1. If using a food processor, put the flour, salt and shortening into the con­tainer. Start processing while pouring the water through the funnel. Add only enough water so that the dough holds to­gether and can be shaped into a ball.
2. If using a pastry blender or 2 knives, chop in the shortening until the mixture resembles coarse cornmeal. Sprinkle water slowly over the top of the flour, while toss­ing the mixture up from the bottom of the bowl with a fork. After about three quar­ters of the water has been added, press the dampened part of the dough into a ball and set aside. Add only enough water to dampen the remaining flour mixture. Press all the dough together.
3. Divide the dough into 2 portions, one slightly larger than the other. If the kitchen is hot, chill the dough for ½ hour before rolling.
4. Place the larger ball of dough on a lightly floured pastry cloth or board, pat in all directions with a floured rolling pin and then roll from the center out in all directions, loosening the pastry and re-flouring the cloth and rolling pin as nec­essary. Roll into a round ⅛ inch thick and 2 inches larger in diameter than the top of the pie plate.
5. Fold gently into quarters, place in the plate and unfold. Fit the dough into the plate loosely and press against the plate without stretching it. Trim the edge slightly larger than the outside rim of the plate. Add desired filling.
6. Stack the pastry trimmings on the re­maining ball of dough and roll until about 1 inch larger than the top of the plate. Fold gently into quarters and cut several small gashes to allow steam to escape.
7. Moisten the rim of the lower crust, place top crust on the filled plate and un­fold. Do not stretch the pastry. Tuck the rim of the top beneath the edge of the undercrust and flute with the fingers, mak­ing a tight seal.
8. Bake as directed for the filling used.

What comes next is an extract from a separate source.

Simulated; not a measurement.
{"formula": "Ca3Ag2Au", "space_group": "Cmmm", "property": "orbital make-up of the electronic states", "method": {"name": "r²SCAN, with Löwdin's projections of the states", "program": "our DFT code", "known_error": "In our tests on 61 crystals, our DFT code and VASP agreed within 0.05 eV on a centre and 1 point on a share nine times in ten, but another choice of orbitals often changes a share by 10 to 60% of itself, and typically moves a centre by 0.1 eV, or by 0.3 for an early metal's d and 0.7 for a metal's p."}, "notes": ["Our DFT code projects the states on free atoms' orbitals, made orthogonal by Löwdin's method, and our own script averages over energy, so counts and shares are approximate.", "A shell's centre is the mean energy of the middle 80% of its filled states, over all its element's atoms, and its marks are the means around their 10% and 90% points. Its count includes its share of the bonds, so a formally empty shell has one too.", "Energies are from the Fermi level, and states are counted down to −12 eV. A shell may have gaps between its marks, so its centre is a mean and needn't be a level. Weight in a distant band can pull a mark far out, and the centre too.", "Densities of states are of both spins, and are converged to about 5%, except beside narrow peaks and in dips. Those at the Fermi level are averaged over about 0.1 eV, so beside a steep edge they take in its tail.", "The empty d shell of Ca is projected on for the shares, and not for the counts.", "The d shell of Ca is wide enough to take in part of the neighbours' states, so its weight at the Fermi level can be too high.", "These states are calculated without spin–orbit coupling, which would split Au 5d."], "caution": "Some of these results are doubtful; see the notes after them.", "values": {"filled_shells": {"Ag 4d": {"electrons_per_atom": 9.9, "centre_eV": -5.06, "lower_mark_eV": -5.4, "upper_mark_eV": -4.6}, "Au 5d": {"electrons_per_atom": 9.8, "centre_eV": -4.72, "lower_mark_eV": -5.2, "upper_mark_eV": -4.3}}, "states_at_the_fermi_level_per_eV_per_atom": 0.76, "mean_states_per_eV_per_atom_in_ranges_from_the_fermi_level": {"−1.5 to 0 eV": 0.34, "−0.3 to 0 eV": 0.65, "0 to 0.3 eV": 0.72, "0 to 1.5 eV": 0.59}, "shares_at_the_fermi_level_percent": {"Ca 3d": 53, "Ag 4d": 1, "Au 5d": 1, "the rest": 44}, "states_at_the_fermi_level_per_eV_per_atom_of_its_element": {"Ca 3d": 0.82, "Ag 4d": 0.032, "Au 5d": 0.047}}, "structure": {"cell": {"a": 5.171, "b": 15.603, "c": 3.644}, "sites": [["Ca", "2a", 0, 0, 0], ["Ca", "4i", 0, 0.3391, 0], ["Ag", "4j", 0, 0.1737, 0.5], ["Au", "2c", 0.5, 0, 0.5]], "relaxed_in": "r²SCAN", "starting_structure": "a calculated one from the Alexandria database"}, "ground_state": {"method": "r²SCAN", "program": "our DFT code", "energy_above_hull_meV_per_atom": 31, "magnetic_order": "none"}, "notes_on_the_results": {"notes": ["Within 1.5 eV of the Fermi level the density of states, per eV and atom and averaged over about 0.1 eV, is highest (0.77) at +0.05 eV. Within 1.5 eV of the Fermi level it is lowest (0.20) at −1.25 eV.", "The rest of the states lies in shells that aren't named, such as most elements' outer s, or in no orbital, as between the atoms. At the Fermi level it is so large that the named shells are a poor description. Most metals' empty p shells aren't projected on, so their neighbours' counts and shares take in part of that weight."]}, "run_times": {"this_property": ["Our DFT code, r²SCAN single point with density of states, 2 runs (6 atoms, 490 k-points, 3,528-point k-mesh for the density of states): 24 to 27 s each on 16 vCPUs (AMD EPYC).", "Of these, the runs added for the analysis of the shells (methods run: r²SCAN) used 6.4 vCPU-minutes.", "Of these, the runs added for the analysis of the Fermi level (methods run: r²SCAN) used 7.2 vCPU-minutes.", "A calculation may also rest on runs that weren't added for it."]}}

Yield: Pastry for 9-inch double-crust pie, or 6 tarts

Variations

Baked Pie Shell
Line pie plate with pastry for bottom crust and prick well with a fork around bottom and sides. Bake in preheated 450ºF oven 12 to 15 minutes, or until golden. Cool be­fore adding desired filling.

Lattice-Top Pie Crust
Roll dough for top crust into a circle and cut into ½-inch strips. Moisten the rim of the bottom crust with water and place half of the strips parallel on the filled pie shell, spacing evenly. Repeat with remaining strips in opposite direction. Attach strips firmly to rim.

Tart Shells
Cut pastry into 5-inch rounds and fit over inverted muffin tins or custard cups; or line tart shells, fitting pastry loosely into pans and pressing it firmly around the sides. Prick well with a fork and bake in a preheated 450ºF oven 10 to 15 minutes, or until golden brown.